▶ _Work instructions_
Go through the records line by line from the top and repeat each one exactly, ending with the line that contains "Hf2TiSe3Te3 (P3m1), relaxed".

[Extracted data entries]
————

Relaxed structures: Hf2TiSe3Te3

One point defect at a time was put into Hf2TiSe3Te3: Se vacancy (site 3 of 3); Te vacancy (site 1 of 3); Te vacancy (site 3 of 3). The perfect cell has 36 atoms. Its lattice was held, and the atoms relaxed.

Hf2TiSe3Te3 (P3m1), relaxed in r2SCAN+D3(BJ)-ATM:
{"group": "P3m1", "cell": {"a": 3.793, "c": 19.597}, "sites": [["Hf", "1a", 0, 0, 0.3346], ["Hf", "1a", 0, 0, 0.9937], ["Se", "1b", "1/3", "2/3", 0.4132], ["Se", "1c", "2/3", "1/3", 0.2559], ["Se", "1c", "2/3", "1/3", 0.9173], ["Te", "1b", "1/3", "2/3", 0.0886], ["Te", "1b", "1/3", "2/3", 0.7521], ["Te", "1c", "2/3", "1/3", 0.579], ["Ti", "1a", 0, 0, 0.6655]]}

A neutral Se vacancy (site 3 of 3) in Hf2TiSe3Te3 (P3m1), 36-atom cell, relaxed in r2SCAN+D3(BJ):
{"group": "P3m1", "cell": {"a": 7.577, "c": 19.467}, "sites": [["Hf", "1c", "2/3", "1/3", 0.0046], ["Hf", "1c", "2/3", "1/3", 0.6663], ["Hf", "3d", 0.1652, 0.3303, 0.0052], ["Hf", "3d", 0.1666, 0.3333, 0.6661], ["Se", "1a", 0, 0, 0.7455], ["Se", "1b", "1/3", "2/3", 0.587], ["Se", "3d", 0.0001, 0.5, 0.7457], ["Se", "3d", 0.0014, 0.5007, 0.0826], ["Se", "3d", 0.3334, 0.1667, 0.587], ["Te", "1a", 0, 0, 0.4215], ["Te", "1b", "1/3", "2/3", 0.2473], ["Te", "1b", "1/3", "2/3", 0.912], ["Te", "3d", 0.3311, 0.1655, 0.2466], ["Te", "3d", 0.3324, 0.1662, 0.9107], ["Te", "3d", 0.5006, 0.0011, 0.421], ["Ti", "1c", "2/3", "1/3", 0.333], ["Ti", "3d", 0.1667, 0.3335, 0.3345]]}

A neutral Se vacancy (site 3 of 3) in Hf2TiSe3Te3 (P3m1), 36-atom cell, relaxed in rVV10:
{"group": "P3m1", "cell": {"a": 7.658, "c": 19.496}, "sites": [["Hf", "1a", 0, 0, 0.0053], ["Hf", "1a", 0, 0, 0.6667], ["Hf", "3d", 0.0001, 0.5, 0.6665], ["Hf", "3d", 0.0018, 0.5009, 0.0045], ["Se", "1b", "1/3", "2/3", 0.7474], ["Se", "1c", "2/3", "1/3", 0.5857], ["Se", "3d", 0.1665, 0.3331, 0.5859], ["Se", "3d", 0.3335, 0.1667, 0.7478], ["Se", "3d", 0.3351, 0.1675, 0.0839], ["Te", "1b", "1/3", "2/3", 0.4231], ["Te", "1c", "2/3", "1/3", 0.2458], ["Te", "1c", "2/3", "1/3", 0.9103], ["Te", "3d", 0.1672, 0.3343, 0.9088], ["Te", "3d", 0.168, 0.3361, 0.245], ["Te", "3d", 0.332, 0.166, 0.4225], ["Ti", "1a", 0, 0, 0.3327], ["Ti", "3d", 0.5002, 0.0003, 0.3346]]}

A neutral Te vacancy (site 1 of 3) in Hf2TiSe3Te3 (P3m1), 36-atom cell, relaxed in r2SCAN+D3(BJ):
{"group": "P3m1", "cell": {"a": 7.577, "c": 19.467}, "sites": [["Hf", "1b", "1/3", "2/3", 0.0053], ["Hf", "1b", "1/3", "2/3", 0.6667], ["Hf", "3d", 0.3279, 0.1639, 0.0067], ["Hf", "3d", 0.3332, 0.1666, 0.6659], ["Se", "1a", 0, 0, 0.5865], ["Se", "1c", "2/3", "1/3", 0.081], ["Se", "1c", "2/3", "1/3", 0.7451], ["Se", "3d", 0.0007, 0.5004, 0.587], ["Se", "3d", 0.1661, 0.3322, 0.7456], ["Se", "3d", 0.1675, 0.3351, 0.083], ["Te", "1a", 0, 0, 0.2471], ["Te", "1c", "2/3", "1/3", 0.4212], ["Te", "3d", 0, 0.5, 0.247], ["Te", "3d", 0.1667, 0.3334, 0.4213], ["Te", "3d", 0.5011, 0.0022, 0.9105], ["Ti", "1b", "1/3", "2/3", 0.3342], ["Ti", "3d", 0.3332, 0.1666, 0.3343]]}

A neutral Te vacancy (site 1 of 3) in Hf2TiSe3Te3 (P3m1), 36-atom cell, relaxed in rVV10:
{"group": "P3m1", "cell": {"a": 7.658, "c": 19.496}, "sites": [["Hf", "1b", "1/3", "2/3", 0.0043], ["Hf", "1b", "1/3", "2/3", 0.6673], ["Hf", "3d", 0.3317, 0.1659, 0.006], ["Hf", "3d", 0.3332, 0.1666, 0.6663], ["Se", "1a", 0, 0, 0.5853], ["Se", "1c", "2/3", "1/3", 0.0823], ["Se", "1c", "2/3", "1/3", 0.7471], ["Se", "3d", 0.0008, 0.5004, 0.5859], ["Se", "3d", 0.166, 0.332, 0.7477], ["Se", "3d", 0.1665, 0.3329, 0.0835], ["Te", "1a", 0, 0, 0.2457], ["Te", "1c", "2/3", "1/3", 0.4229], ["Te", "3d", 0, 0.5, 0.2456], ["Te", "3d", 0.1667, 0.3335, 0.4229], ["Te", "3d", 0.501, 0.0019, 0.9081], ["Ti", "1b", "1/3", "2/3", 0.3344], ["Ti", "3d", 0.3331, 0.1665, 0.3346]]}

A neutral Te vacancy (site 3 of 3) in Hf2TiSe3Te3 (P3m1), 36-atom cell, relaxed in r2SCAN+D3(BJ):
{"group": "P3m1", "cell": {"a": 7.577, "c": 19.467}, "sites": [["Hf", "1b", "1/3", "2/3", 0.0064], ["Hf", "1b", "1/3", "2/3", 0.6672], ["Hf", "3d", 0.3331, 0.1665, 0.6659], ["Hf", "3d", 0.3332, 0.1666, 0.0061], ["Se", "1a", 0, 0, 0.5863], ["Se", "1c", "2/3", "1/3", 0.083], ["Se", "1c", "2/3", "1/3", 0.745], ["Se", "3d", 0.0018, 0.5009, 0.587], ["Se", "3d", 0.1662, 0.3324, 0.7455], ["Se", "3d", 0.1665, 0.3329, 0.0833], ["Te", "1a", 0, 0, 0.9106], ["Te", "1c", "2/3", "1/3", 0.4404], ["Te", "3d", 0.0002, 0.5001, 0.9108], ["Te", "3d", 0.1617, 0.3234, 0.4123], ["Te", "3d", 0.5021, 0.0041, 0.2445], ["Ti", "1b", "1/3", "2/3", 0.33], ["Ti", "3d", 0.387, 0.1935, 0.3396]]}

A neutral Te vacancy (site 3 of 3) in Hf2TiSe3Te3 (P3m1), 36-atom cell, relaxed in rVV10:
{"group": "P3m1", "cell": {"a": 7.658, "c": 19.496}, "sites": [["Hf", "1b", "1/3", "2/3", 0.0065], ["Hf", "1b", "1/3", "2/3", 0.6663], ["Hf", "3d", 0.3331, 0.1666, 0.6653], ["Hf", "3d", 0.3332, 0.1666, 0.0061], ["Se", "1a", 0, 0, 0.5841], ["Se", "1c", "2/3", "1/3", 0.0846], ["Se", "1c", "2/3", "1/3", 0.7459], ["Se", "3d", 0.0015, 0.5007, 0.5845], ["Se", "3d", 0.1664, 0.3327, 0.7463], ["Se", "3d", 0.1664, 0.3328, 0.0849], ["Te", "1a", 0, 0, 0.909], ["Te", "1c", "2/3", "1/3", 0.4357], ["Te", "3d", 0.0003, 0.5001, 0.9092], ["Te", "3d", 0.1627, 0.3255, 0.4168], ["Te", "3d", 0.5019, 0.0038, 0.2446], ["Ti", "1b", "1/3", "2/3", 0.332], ["Ti", "3d", 0.3726, 0.1863, 0.3389]]}

A neutral Te vacancy (site 3 of 3) in Hf2TiSe3Te3 (P3m1), 36-atom cell, relaxed in r2SCAN+D3(BJ)-ATM:
{"group": "P3m1", "cell": {"a": 7.587, "c": 19.597}, "sites": [["Hf", "1b", "1/3", "2/3", 0.0063], ["Hf", "1b", "1/3", "2/3", 0.6673], ["Hf", "3d", 0.3331, 0.1665, 0.666], ["Hf", "3d", 0.3333, 0.1666, 0.006], ["Se", "1a", 0, 0, 0.587], ["Se", "1c", "2/3", "1/3", 0.0823], ["Se", "1c", "2/3", "1/3", 0.7445], ["Se", "3d", 0.0018, 0.5009, 0.5877], ["Se", "3d", 0.1662, 0.3324, 0.7451], ["Se", "3d", 0.1665, 0.333, 0.0826], ["Te", "1a", 0, 0, 0.9112], ["Te", "1c", "2/3", "1/3", 0.4406], ["Te", "3d", 0.0002, 0.5001, 0.9113], ["Te", "3d", 0.1616, 0.3232, 0.4115], ["Te", "3d", 0.5022, 0.0043, 0.245], ["Ti", "1b", "1/3", "2/3", 0.3299], ["Ti", "3d", 0.3887, 0.1943, 0.3398]]}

————

▶ _Solution_
Relaxed structures: Hf2TiSe3Te3

One point defect at a time was put into Hf2TiSe3Te3: Se vacancy (site 3 of 3); Te vacancy (site 1 of 3); Te vacancy (site 3 of 3). The perfect cell has 36 atoms. Its lattice was held, and the atoms relaxed.

Hf2TiSe3Te3 (P3m1), relaxed in r2SCAN+D3(BJ)-ATM:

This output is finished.